Shaped holes have become a dominant geometry in the field of film cooling because of their superior performance over that of cylindrical holes. Holes that promote lateral diffusion increase the spread of the coolant, resulting in better film coverage and an ability to cool even at high blowing ratios. Compound-angle (CA) shaped holes are commonly used to counter the effects of surface curvature on airfoils and circumvent geometric constraints. Previous studies have concluded that increasing the diffusion angle in film cooling holes leads to an improvement in film cooling effectiveness. Discharge coefficient and film cooling effectiveness measurements are conducted to characterize these effects. Computational Fluid Dynamic (CFD) results are also used to compare and validate these test results. Until recently, the uniformity of the coolant flow has not typically been quantified The current study, however, calculates a film cooling uniformity coefficient (CUC) for each of these testcases, defined in previous literature. A combination of CFD and experimental data are used in this study to explore the characteristics of the CUC and effectiveness of a variety of coolant hole geometries. Five different film hole geometries are investigated: (i) cylindrical (CYL), (ii) cylindrical trenched (CYLT), (iii) CA fan (FAN), (iv) CA fan trenched (FANT), and (v) CA fan with a 30 degree injection angle with respect to the free stream velocity (FANA). All coolant hole geometries have a L/D of 7.5, and an injection angle of 35 degrees. Geometries (i), (ii), and (iii) are analyzed using CFD analysis, and geometries (iv) and (v) are experimental data.
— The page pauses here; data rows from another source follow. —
DFT results

rhombohedral RuLiSi2O6 [R3, no. 146]; CHGNet 0.3.0 (machine-learned potential) (remark: without LO-TO splitting); highest Γ-point phonon frequency: 711 1/cm
monoclinic AgAu [P2_1/m, no. 11]; PBEsol (remark: doubtful); average electron speed at the Fermi level: 10.79 10⁵ m/s
AuCu3-type Pd3La; rev-vdW-DF2; bulk modulus: 116 GPa
HfZrNi8As4 [Cmmm], -1% biaxial strain in the (100) plane; MACE-MPA-0 (machine-learned potential); volume per atom: 13.4 A^3/atom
Simulation summary

crystal & symmetry & system & functional & cleavage stress σ at an opening of 0.15 Å (unrelaxed) [GPa] & cleavage stress σ at an opening of 0.3 Å (unrelaxed) [GPa] & cleavage stress σ at an opening of 0.4 Å (unrelaxed) [GPa] & cleavage stress σ at an opening of 0.45 Å (unrelaxed) [GPa] & cleavage stress σ at an opening of 0.6 Å (unrelaxed) [GPa] & cleavage stress σ at an opening of 0.8 Å (unrelaxed) [GPa] \\
\hline
NbC (niobium carbide) & Fm$\bar{3}$m & cleavage on the (100) plane, cut between atomic planes 2.24 Å apart, with Nb and C outermost on both sides & DFT-r2SCAN & 22.2 & 31.1 & 32.2 & 32.0 & 29.7 & 24.2 \\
CuAu-ordered Ga0.5Al0.5N | HSE06@PBE | calculated smallest direct gap 4.196 eV
tetragonal SnZnO2 (P4mm, No. 99) | PBE+D2 | calculated smallest direct gap 1.805 eV
monoclinic AlIn2PAs2 (Cm, No. 8), +1.6% strain along [010], no Poisson relaxation | TPSS | calculated smallest direct gap 0.965 eV
Hf2Zr3O10 (R-3m), at 8 GPa | DFT (PBE) | calculated smallest direct gap 3.766 eV
trigonal ordered In0.25Al0.75N (P3m1, No. 156), pressurized to 4 GPa | HSE06 hybrid DFT | calculated smallest direct gap 2.606 eV
trigonal Al3P2As (P3m1, No. 156) | DFT (PBE) | calculated smallest direct gap 2.413 eV
Sr2TiSnO6 (Fm-3m) | WC | calculated smallest direct gap 3.160 eV
Ge2BiSb3Te8, two-dimensional crystal, in-plane strain: +2.25%, biaxial | PW91 (remark: doubtful: the gap is so narrow that the bands may be crossed or inverted) | calculated smallest direct gap 0.408 eV
rhombohedral Zn3TeO6 (R3, No. 146), lattice fixed to that of Ni3TeO6 | DFT (PBEsol) | calculated smallest direct gap 1.517 eV
monoclinic GeSi2N4 (Pm, No. 6), +3% strain applied along the [100] axis | PBE+D3(BJ) | calculated smallest direct gap 3.675 eV
Na2Bi2S3Te (Cm), +1.6% uniaxial strain along [100], other dimensions held | PBE0@PBE | calculated smallest direct gap 2.554 eV
3C-SiC (F-43m) | GW (G0W0@LDA) | calculated smallest direct gap 5.699 eV [expt.: smallest direct gap = 6.0 eV (cubic, 300 K)]
trigonal Bi2Pb2Se5 (P-3m1, No. 164) | HSE06 hybrid DFT | calculated smallest direct gap 0.851 eV
cubic Cs3Sb (Fm-3m), -1.2% uniaxial strain along [110] | HSE06@PBE | calculated smallest direct gap 1.796 eV [expt.: unstrained Cs3Sb (alloy, Fd-3m): band gap = 1.6 eV (300 K)]
2H-WSSe | DFT (PBE) | calculated smallest direct gap 1.726 eV [expt.: WSSe (alloy, P63/mmc): optical gap = 1.77 eV (1 layer, micro-photoluminescence peak)]
rhombohedral AgPO3 (R3m, No. 160) | DFT (PBEsol) | calculated smallest direct gap 1.338 eV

B4Fe2Mo(001) slab (Immm, no. 71), 6.3 Å film / GGA-PBEsol / surface energy 2.77 J/m2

Calculated properties

At the WC level, KBeSb [P6$_{3}$/mmc] shows a lowest optical phonon at the zone centre (negative if imaginary) of 45.71 cm⁻¹.
At the rev-vdW-DF2 level, ordered Ga$_{0.2}$Al$_{0.8}$P$_{0.4}$As$_{0.6}$ [I-4m2] (-1.5% [110] uniaxial strain) shows an energy relative to the unstrained cell of 1.201 meV/atom and a uniaxial stress, positive in tension of -1.124 GPa.
At the PET-OMAD-S (machine-learned potential) level, Ca$_{2}$BN$_{2}$I [R-3m] shows a formation energy of -1.39 eV per atom.
At the DFT-HSE06 level, AuAl [P213] shows a volume of 16.6 Å³ per atom.
At the M06-2X level, Cs2Sn2Cl5I [Amm2] (+2% biaxial strain in the (001) plane) shows a calculated band gap of 4.36 eV.
According to DFT-r2SCAN, NbCo4Al [F-43m] (+0.75% uniaxial strain along [001]) has a density of states within about 0.2 eV of the Fermi level of 1.173 states/eV per atom, an energy relative to the unstrained cell of 0.463 meV/atom and a uniaxial stress, positive in tension of 1.627 GPa.
At the DFT-PBEsol level, LaPd2Ga3 [P6/mmm] (on the lattice of LaCu2Ga3) shows a resistivity from phonons at 300 K (in the basal plane) of 18.88 μΩ cm, a resistivity from phonons at 300 K (along c) of 18.05 μΩ cm, an electron-phonon coupling constant λ of 0.588 and an electrons' mean free path at 300 K of 6.482 nm.
At the DFT-r2SCAN level, alpha-Ga2O3 [R-3c] shows a volume of 9.7 Å³ per atom. When Ga2O3 (C2/m) is measured, the volume is 10.44 Å³/atom (273 K, diffraction).
At the DFT-r2SCAN level, K$_{5}$AuO$_{2}$S [P4/mmm] shows a lowest optical phonon at the zone centre (negative if imaginary) of 50.39 cm⁻¹.
At the BLYP level, RuPtAgAl [F-43m] shows a lowest optical phonon at the zone centre (negative if imaginary) of 119.2 cm⁻¹.
According to DFT-r2SCAN, K2AgSb [Cmcm] (-0.75% uniaxial strain along [100]) (remark: without LO-TO splitting) has a highest zone-center phonon of 191 cm⁻¹.
According to DFT-r2SCAN, NaLa$_{2}$RuO$_{6}$ [C2/m] (remark: not the ground state) has a magnetic moment of 0.30 μB per atom.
Calculated properties

Calculations on ScCsO<sub>2</sub> (P6<sub>3</sub>/mmc) with the study of doping limits (r2SCAN, against HSE06's band edges) yield a VBM-referenced Fermi energy at the hole-doping limit of 0.58 eV and an n-type Fermi-level limit below E<sub>C</sub> of 1.85 eV.
Calculations on Nb<sub>21</sub>Mg<sub>6</sub>C<sub>26</sub> (Fm-3m) with DFT (LDA) yield a calculated E<sub>gap</sub> of 0.00 eV.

Simulation summary

Within r2SCAN, intermetallic LuHfCu4 in P4/mmm, #123 is found to have a formation energy from the elements of -0.17 eV per atom.
Within PBE, lanthanum technetium boride (LaTc3B2) in P6/mmm, #191 is found to have a cell volume per atom of 14.3 Å³/atom.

Simulation summary

WC run on La2Au2GePb [P3m1] (remark: doubtful) finished: electronic density of states near the Fermi level (within about 0.2 eV) = 0.136 states/eV per atom
PBE run on SiC [R3m], at a pressure of 6 GPa finished: electronic density of states near the Fermi level (within about 0.2 eV) = 0.143 states/eV per atom
rSCAN run on ordered In0.5Ga0.5 [Pm-3m] finished: electronic density of states near the Fermi level (within about 0.2 eV) = 0.394 states/eV per atom, Fermi velocity averaged over the Fermi surface = 15.11 10⁵ m/s
r2SCAN+D3(BJ) run on AuInSn2 [P-3m1] finished: electronic density of states near the Fermi level (within about 0.2 eV) = 0.326 states/eV per atom, Fermi velocity averaged over the Fermi surface = 9.664 10⁵ m/s
PW91 run on GeSn2 [P-3m1], at a pressure of 4.5 GPa finished: electronic density of states near the Fermi level (within about 0.2 eV) = 0.073 states/eV per atom
PBE run on Li3Pb [Fm-3m] finished: electronic density of states near the Fermi level (within about 0.2 eV) = 0.329 states/eV per atom, Fermi velocity averaged over the Fermi surface = 8.206 10⁵ m/s, G_Hill = 16.81 GPa, modulus of elasticity (Hill average) = 41.58 GPa, second-order elastic constant C11 = 34.59 GPa, second-order elastic constant C12 = 22.16 GPa
PBE+SOC run on antiperovskite ZnCNi3 finished: electronic density of states near the Fermi level (within about 0.2 eV) = 0.829 states/eV per atom
PBE+D3(BJ) run on ordered NbS0.5SeTe0.5 [P3m1], (0001)-plane biaxial strain: +1%, cell clamped out of plane finished: electronic density of states near the Fermi level (within about 0.2 eV) = 0.968 states/eV per atom, strain energy Es = 2.028 meV atom⁻¹, mean in-plane stress σ∥ (positive = tensile) = 1.776 GPa
r²SCAN run on ZrN [P6_3/mmc], -1.5% (0001) biaxial strain finished: electronic density of states near the Fermi level (within about 0.2 eV) = 0.276 states/eV per atom
LDA run on TiMoGe2 [P-6m2], +2.4% (0001) biaxial strain finished: electronic density of states near the Fermi level (within about 0.2 eV) = 0.662 states/eV per atom, Fermi velocity averaged over the Fermi surface = 3.568 10⁵ m/s, strain energy Es = 8.218 meV atom⁻¹, mean in-plane stress σ∥ (positive = tensile) = 3.147 GPa
optB88-vdW run on TaWS4 [P-6m2], +0.5% biaxial strain in the (0001) plane finished: electronic density of states near the Fermi level (within about 0.2 eV) = 0.405 states/eV per atom, strain energy Es = 0.770 meV atom⁻¹, mean in-plane stress σ∥ (positive = tensile) = 1.325 GPa
r²SCAN run on Cu6ZnBi [Pmm2], +1% (010) biaxial strain finished: electronic density of states near the Fermi level (within about 0.2 eV) = 0.278 states/eV per atom, strain energy Es = 0.717 meV atom⁻¹, mean in-plane stress σ∥ (positive = tensile) = 0.973 GPa
LAK run on WC-type VN (remark: doubtful) finished: electronic density of states near the Fermi level (within about 0.2 eV) = 0.096 states/eV per atom
PBEsol run on ordered Sn0.5Ge0.5 [P6_3mc] (remark: doubtful) finished: electronic density of states near the Fermi level (within about 0.2 eV) = 0.040 states/eV per atom
LDA run on PdNi7 [P2/m], +3% biaxial strain in the (001) plane, other dimensions held finished: electronic density of states near the Fermi level (within about 0.2 eV) = 1.799 states/eV per atom, spin polarization ratio near the Fermi energy = -80.29 %, maximum spin magnetic moment on a single atom = 0.673 μ_B
WC run on MnHfSi [P6_3/mmc] (remark: doubtful) finished: electronic density of states near the Fermi level (within about 0.2 eV) = 1.056 states/eV per atom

Temperature sensitive paint, TSP, is the technique used to acquire the temperature distribution downstream of the cooling holes, and thus, ascertain the laterallyaveraged film cooling effectiveness. Data is obtained for blowing ratios ranging from 0.5 to 2.0. The CFD approximation of the CYL configuration was very accurate for the laterally averaged effectiveness at low X/D. However, the maximum effectiveness prediction was higher, and the CUC was slightly lower than the experimental data. At high M, the FAN, FANT, and FANA geometries showed significantly higher laterally averaged and maximum effectiveness values than the cylindrical hole for low X/D values. As X/D increases, the CYL showed a steady increase in the CUC, reaching near perfect uniformity at X/D > 50.